## WHAT YOU ARE ASKED TO DO
Decide whether each statement agrees with the text on believing in the art you sell. For each one, answer yes or no and quote the words of the text that decide it.
1. Each team worked with an artist chosen for it by someone else.
2. The losing team sold one work, for $869.
3. The losing team picked its artist because of the price of her art.

Art Marketing Action: Believe

Patrick Howe, Yellow Leaves. Oil on canvas, each panel is 18 x 18 inches. ©The Artist

Patrick Howe, Yellow Leaves. Oil on canvas, each panel is 18 x 18 inches. ©The Artist

In 2004 I received a phone message from an alert member who had stumbled upon the current episode of “The Apprentice” and said I had to see it. Knowing that I was two hours behind her, I’d be able to catch it. Fortunately, I got her message in time.

The weekly competition in that episode was for each of the two teams to arrange an art opening for a single artist of their choosing. Whoever sold the most art at the opening won the stage. It was that simple.

The teams visited four artists and each selected the one they wanted to work with. One team ended up selling over $13,000 worth of art, while the other sold a single work for $869. Why the big difference? The losing team selected the artist based on the price of her art. No one on that team seemed to like the artist’s work, but it commanded higher prices. So the logic went that they would have to sell less of it in order to win the competition. Big error!

In the boardroom, the Donald took to chastising the losing team. Over and over again he said, “You have to love your product in order to sell it. You have to believe in your product.” That was the failure of the losing team. They had no interest in their artist or her artwork. How can you sell something you don’t believe in or care about?

Until you produce art that you believe in without question—art that you know is your best effort, art that you’re proud of, art that you can’t wait to share with people—you are going to have a hard time selling it to collectors or to galleries. You might be able to make a little money from your art, but you won’t be able to earn a living from it.

## DATASET CONTENT
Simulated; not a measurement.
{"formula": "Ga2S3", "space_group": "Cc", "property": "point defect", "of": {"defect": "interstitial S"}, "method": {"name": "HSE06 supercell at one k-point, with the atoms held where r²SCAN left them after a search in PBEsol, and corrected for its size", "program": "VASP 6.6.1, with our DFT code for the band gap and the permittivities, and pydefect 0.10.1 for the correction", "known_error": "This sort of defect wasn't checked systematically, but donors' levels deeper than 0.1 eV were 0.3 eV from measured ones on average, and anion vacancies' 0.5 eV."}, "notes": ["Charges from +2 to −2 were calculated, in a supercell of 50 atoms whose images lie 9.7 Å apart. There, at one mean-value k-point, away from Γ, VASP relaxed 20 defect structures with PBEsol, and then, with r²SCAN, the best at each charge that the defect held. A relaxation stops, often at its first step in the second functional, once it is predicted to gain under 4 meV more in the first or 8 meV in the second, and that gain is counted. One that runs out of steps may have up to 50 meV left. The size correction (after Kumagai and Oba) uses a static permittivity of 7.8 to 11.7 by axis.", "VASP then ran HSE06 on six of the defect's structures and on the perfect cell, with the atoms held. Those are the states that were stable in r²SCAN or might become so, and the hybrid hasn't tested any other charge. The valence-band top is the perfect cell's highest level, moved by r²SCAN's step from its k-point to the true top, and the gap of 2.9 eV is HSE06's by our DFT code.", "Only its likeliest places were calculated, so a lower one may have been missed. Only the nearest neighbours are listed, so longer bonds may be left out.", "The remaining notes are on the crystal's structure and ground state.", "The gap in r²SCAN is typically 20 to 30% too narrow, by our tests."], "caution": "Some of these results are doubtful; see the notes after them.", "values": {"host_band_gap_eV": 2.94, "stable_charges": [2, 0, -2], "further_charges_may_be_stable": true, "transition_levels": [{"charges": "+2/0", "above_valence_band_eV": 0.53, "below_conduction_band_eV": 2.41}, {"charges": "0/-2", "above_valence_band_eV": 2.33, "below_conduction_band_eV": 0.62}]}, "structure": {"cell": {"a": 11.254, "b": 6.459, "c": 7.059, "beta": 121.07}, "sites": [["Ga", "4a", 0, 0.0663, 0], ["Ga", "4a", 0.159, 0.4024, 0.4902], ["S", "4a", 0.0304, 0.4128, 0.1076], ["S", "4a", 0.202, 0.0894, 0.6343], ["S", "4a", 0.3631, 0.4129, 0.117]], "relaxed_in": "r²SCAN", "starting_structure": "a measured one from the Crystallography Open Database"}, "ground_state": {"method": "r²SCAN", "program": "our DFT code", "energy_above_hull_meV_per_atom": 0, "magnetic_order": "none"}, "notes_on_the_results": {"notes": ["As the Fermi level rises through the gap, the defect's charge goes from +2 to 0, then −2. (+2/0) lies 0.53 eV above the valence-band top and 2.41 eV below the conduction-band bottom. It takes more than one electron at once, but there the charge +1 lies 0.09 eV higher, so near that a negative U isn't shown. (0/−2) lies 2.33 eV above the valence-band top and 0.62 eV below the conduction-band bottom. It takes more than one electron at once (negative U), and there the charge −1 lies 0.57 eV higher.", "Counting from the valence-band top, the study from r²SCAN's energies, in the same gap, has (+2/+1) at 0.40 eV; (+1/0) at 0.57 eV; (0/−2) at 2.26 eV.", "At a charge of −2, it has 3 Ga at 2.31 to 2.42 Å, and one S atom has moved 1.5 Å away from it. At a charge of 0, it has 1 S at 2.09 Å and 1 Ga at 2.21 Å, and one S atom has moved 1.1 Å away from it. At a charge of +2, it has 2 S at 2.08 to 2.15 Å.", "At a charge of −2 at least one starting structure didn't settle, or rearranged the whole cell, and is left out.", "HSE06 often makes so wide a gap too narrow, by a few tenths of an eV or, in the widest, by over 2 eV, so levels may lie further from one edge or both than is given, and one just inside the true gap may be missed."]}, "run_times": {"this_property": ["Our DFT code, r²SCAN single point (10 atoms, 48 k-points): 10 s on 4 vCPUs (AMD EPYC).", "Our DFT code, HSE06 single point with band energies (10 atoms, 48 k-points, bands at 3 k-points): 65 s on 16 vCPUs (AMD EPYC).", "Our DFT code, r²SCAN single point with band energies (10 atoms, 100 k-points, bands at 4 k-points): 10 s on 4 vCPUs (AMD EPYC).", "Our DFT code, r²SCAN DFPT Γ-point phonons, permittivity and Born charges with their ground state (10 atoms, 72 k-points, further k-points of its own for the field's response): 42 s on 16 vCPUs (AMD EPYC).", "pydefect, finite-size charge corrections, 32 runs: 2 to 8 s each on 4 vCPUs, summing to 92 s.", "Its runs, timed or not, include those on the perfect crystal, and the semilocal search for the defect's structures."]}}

* * *

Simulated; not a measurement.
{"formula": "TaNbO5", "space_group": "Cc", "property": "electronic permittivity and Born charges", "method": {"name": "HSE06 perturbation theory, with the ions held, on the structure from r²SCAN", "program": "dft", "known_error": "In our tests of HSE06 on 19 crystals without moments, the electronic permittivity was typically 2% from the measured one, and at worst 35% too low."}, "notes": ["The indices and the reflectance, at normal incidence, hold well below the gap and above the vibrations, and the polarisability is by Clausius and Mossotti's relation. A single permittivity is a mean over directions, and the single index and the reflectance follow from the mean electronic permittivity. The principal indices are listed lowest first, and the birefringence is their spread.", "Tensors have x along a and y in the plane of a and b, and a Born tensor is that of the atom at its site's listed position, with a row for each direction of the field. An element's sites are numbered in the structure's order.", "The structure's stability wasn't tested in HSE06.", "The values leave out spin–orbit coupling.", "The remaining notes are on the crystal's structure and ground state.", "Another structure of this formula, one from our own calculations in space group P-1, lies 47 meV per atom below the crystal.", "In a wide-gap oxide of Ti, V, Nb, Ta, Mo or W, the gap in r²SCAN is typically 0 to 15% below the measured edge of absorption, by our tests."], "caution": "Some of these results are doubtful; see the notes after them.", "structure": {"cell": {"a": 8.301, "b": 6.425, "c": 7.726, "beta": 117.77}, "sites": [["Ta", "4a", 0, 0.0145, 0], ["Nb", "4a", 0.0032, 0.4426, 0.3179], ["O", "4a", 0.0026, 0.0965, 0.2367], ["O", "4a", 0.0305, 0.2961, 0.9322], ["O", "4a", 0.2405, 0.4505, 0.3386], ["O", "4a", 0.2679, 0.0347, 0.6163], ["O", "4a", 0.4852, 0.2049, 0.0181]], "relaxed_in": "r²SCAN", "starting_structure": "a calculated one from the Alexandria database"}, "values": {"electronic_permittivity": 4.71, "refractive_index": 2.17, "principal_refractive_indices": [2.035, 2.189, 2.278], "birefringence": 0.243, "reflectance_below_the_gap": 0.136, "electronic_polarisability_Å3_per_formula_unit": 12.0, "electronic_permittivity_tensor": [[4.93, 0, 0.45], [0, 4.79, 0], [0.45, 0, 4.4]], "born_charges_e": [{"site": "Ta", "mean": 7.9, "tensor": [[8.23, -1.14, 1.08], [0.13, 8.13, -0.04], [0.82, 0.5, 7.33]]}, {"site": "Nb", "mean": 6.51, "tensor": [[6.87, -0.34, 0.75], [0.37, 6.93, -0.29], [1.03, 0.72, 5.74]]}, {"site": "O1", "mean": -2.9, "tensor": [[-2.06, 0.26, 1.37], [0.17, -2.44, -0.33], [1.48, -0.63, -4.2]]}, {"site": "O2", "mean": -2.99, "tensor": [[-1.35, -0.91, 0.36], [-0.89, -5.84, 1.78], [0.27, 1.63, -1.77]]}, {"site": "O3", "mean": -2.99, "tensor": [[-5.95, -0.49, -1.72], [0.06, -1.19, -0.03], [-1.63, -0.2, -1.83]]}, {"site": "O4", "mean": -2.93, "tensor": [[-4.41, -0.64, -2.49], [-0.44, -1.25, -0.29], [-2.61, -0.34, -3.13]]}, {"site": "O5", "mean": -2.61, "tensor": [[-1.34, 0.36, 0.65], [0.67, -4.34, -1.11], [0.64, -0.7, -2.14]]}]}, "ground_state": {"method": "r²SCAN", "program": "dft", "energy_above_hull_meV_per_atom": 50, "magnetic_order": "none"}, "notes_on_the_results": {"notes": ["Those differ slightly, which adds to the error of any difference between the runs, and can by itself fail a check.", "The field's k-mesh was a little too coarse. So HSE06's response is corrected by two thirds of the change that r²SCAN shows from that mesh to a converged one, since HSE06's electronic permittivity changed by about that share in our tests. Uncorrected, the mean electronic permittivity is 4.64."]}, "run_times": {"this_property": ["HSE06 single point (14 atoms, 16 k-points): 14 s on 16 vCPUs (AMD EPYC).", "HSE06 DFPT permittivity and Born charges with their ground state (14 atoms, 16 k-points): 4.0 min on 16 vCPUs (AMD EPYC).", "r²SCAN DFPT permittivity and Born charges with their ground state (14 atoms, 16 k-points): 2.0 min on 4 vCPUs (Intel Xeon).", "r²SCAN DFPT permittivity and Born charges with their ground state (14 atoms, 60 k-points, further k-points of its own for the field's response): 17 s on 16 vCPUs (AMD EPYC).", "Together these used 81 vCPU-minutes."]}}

## ANSWER BOX
1. No: "each selected the one they wanted to work with"
2. Yes: "the other sold a single work for $869"
3. Yes: "The losing team selected the artist based on the price of her art."